■ Task instructions: In the records below, find the line with "O3 W1 & #14" and the line with "Cs1 O2 Pb1 &". Print both exactly, along with every line between them, and no other line.

· · ·

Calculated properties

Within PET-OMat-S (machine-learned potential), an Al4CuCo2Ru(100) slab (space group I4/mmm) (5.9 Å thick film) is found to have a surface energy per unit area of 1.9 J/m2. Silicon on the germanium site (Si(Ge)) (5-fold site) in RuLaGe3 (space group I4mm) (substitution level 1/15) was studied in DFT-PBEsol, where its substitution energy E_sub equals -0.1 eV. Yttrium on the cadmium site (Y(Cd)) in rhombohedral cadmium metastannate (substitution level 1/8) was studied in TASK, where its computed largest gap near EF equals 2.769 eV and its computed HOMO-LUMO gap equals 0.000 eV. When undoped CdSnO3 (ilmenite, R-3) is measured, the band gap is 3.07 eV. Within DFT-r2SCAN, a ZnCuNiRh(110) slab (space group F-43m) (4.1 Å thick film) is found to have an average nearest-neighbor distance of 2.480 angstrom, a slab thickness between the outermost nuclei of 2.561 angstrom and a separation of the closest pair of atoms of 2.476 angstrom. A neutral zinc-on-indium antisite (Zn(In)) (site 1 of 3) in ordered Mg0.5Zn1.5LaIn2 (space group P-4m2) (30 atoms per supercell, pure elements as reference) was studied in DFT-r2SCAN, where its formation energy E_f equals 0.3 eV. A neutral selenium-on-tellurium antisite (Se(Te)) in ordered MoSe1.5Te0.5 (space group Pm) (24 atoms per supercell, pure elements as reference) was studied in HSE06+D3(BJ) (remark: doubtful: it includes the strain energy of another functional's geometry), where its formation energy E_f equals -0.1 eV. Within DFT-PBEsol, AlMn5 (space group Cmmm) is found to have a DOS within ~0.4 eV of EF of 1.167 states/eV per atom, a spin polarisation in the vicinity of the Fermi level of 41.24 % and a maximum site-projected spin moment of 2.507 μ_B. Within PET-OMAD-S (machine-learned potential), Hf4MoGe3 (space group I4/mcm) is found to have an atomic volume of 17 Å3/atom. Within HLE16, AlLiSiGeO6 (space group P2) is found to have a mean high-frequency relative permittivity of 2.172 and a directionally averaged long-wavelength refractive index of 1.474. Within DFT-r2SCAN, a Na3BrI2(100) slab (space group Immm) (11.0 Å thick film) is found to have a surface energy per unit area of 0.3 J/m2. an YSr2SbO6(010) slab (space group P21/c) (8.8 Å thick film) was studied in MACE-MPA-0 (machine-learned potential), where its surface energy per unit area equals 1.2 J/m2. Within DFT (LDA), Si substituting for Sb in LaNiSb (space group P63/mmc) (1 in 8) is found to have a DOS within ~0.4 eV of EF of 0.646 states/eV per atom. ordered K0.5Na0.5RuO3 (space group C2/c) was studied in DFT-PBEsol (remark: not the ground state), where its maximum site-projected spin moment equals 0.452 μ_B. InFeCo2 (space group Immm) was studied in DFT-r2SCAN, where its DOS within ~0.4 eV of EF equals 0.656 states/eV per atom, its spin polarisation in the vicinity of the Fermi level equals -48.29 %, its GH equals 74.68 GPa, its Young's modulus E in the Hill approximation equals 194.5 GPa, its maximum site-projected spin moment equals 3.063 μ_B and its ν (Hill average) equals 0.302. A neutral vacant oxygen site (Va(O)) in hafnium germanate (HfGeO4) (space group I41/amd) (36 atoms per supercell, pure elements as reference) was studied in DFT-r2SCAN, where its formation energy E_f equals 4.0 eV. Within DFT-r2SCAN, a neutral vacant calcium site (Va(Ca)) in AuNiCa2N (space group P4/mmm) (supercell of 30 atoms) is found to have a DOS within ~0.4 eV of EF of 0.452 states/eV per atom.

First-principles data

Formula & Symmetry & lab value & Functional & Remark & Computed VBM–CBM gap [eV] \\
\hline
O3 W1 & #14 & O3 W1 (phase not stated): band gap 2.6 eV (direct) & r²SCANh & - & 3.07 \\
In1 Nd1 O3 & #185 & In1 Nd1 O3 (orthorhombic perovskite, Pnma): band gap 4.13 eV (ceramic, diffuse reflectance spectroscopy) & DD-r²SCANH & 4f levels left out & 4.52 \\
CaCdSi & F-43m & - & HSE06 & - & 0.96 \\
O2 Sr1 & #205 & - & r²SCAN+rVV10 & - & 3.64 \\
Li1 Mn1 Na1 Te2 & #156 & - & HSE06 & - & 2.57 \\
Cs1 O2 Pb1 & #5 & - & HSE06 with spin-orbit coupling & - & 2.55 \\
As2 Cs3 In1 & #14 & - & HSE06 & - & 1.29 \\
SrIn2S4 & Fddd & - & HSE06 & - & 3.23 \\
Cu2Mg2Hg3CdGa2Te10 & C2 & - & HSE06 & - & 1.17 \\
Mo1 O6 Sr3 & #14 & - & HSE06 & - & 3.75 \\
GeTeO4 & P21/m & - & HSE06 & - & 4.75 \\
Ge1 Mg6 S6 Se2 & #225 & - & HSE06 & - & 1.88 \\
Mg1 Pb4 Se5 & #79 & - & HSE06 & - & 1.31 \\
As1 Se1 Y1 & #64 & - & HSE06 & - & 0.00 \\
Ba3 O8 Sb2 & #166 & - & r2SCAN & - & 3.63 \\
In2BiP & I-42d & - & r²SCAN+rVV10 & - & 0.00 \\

· · ·

■ Answer section:
O3 W1 & #14 & O3 W1 (phase not stated): band gap 2.6 eV (direct) & r²SCANh & - & 3.07 \\
In1 Nd1 O3 & #185 & In1 Nd1 O3 (orthorhombic perovskite, Pnma): band gap 4.13 eV (ceramic, diffuse reflectance spectroscopy) & DD-r²SCANH & 4f levels left out & 4.52 \\
CaCdSi & F-43m & - & HSE06 & - & 0.96 \\
O2 Sr1 & #205 & - & r²SCAN+rVV10 & - & 3.64 \\
Li1 Mn1 Na1 Te2 & #156 & - & HSE06 & - & 2.57 \\
Cs1 O2 Pb1 & #5 & - & HSE06 with spin-orbit coupling & - & 2.55 \\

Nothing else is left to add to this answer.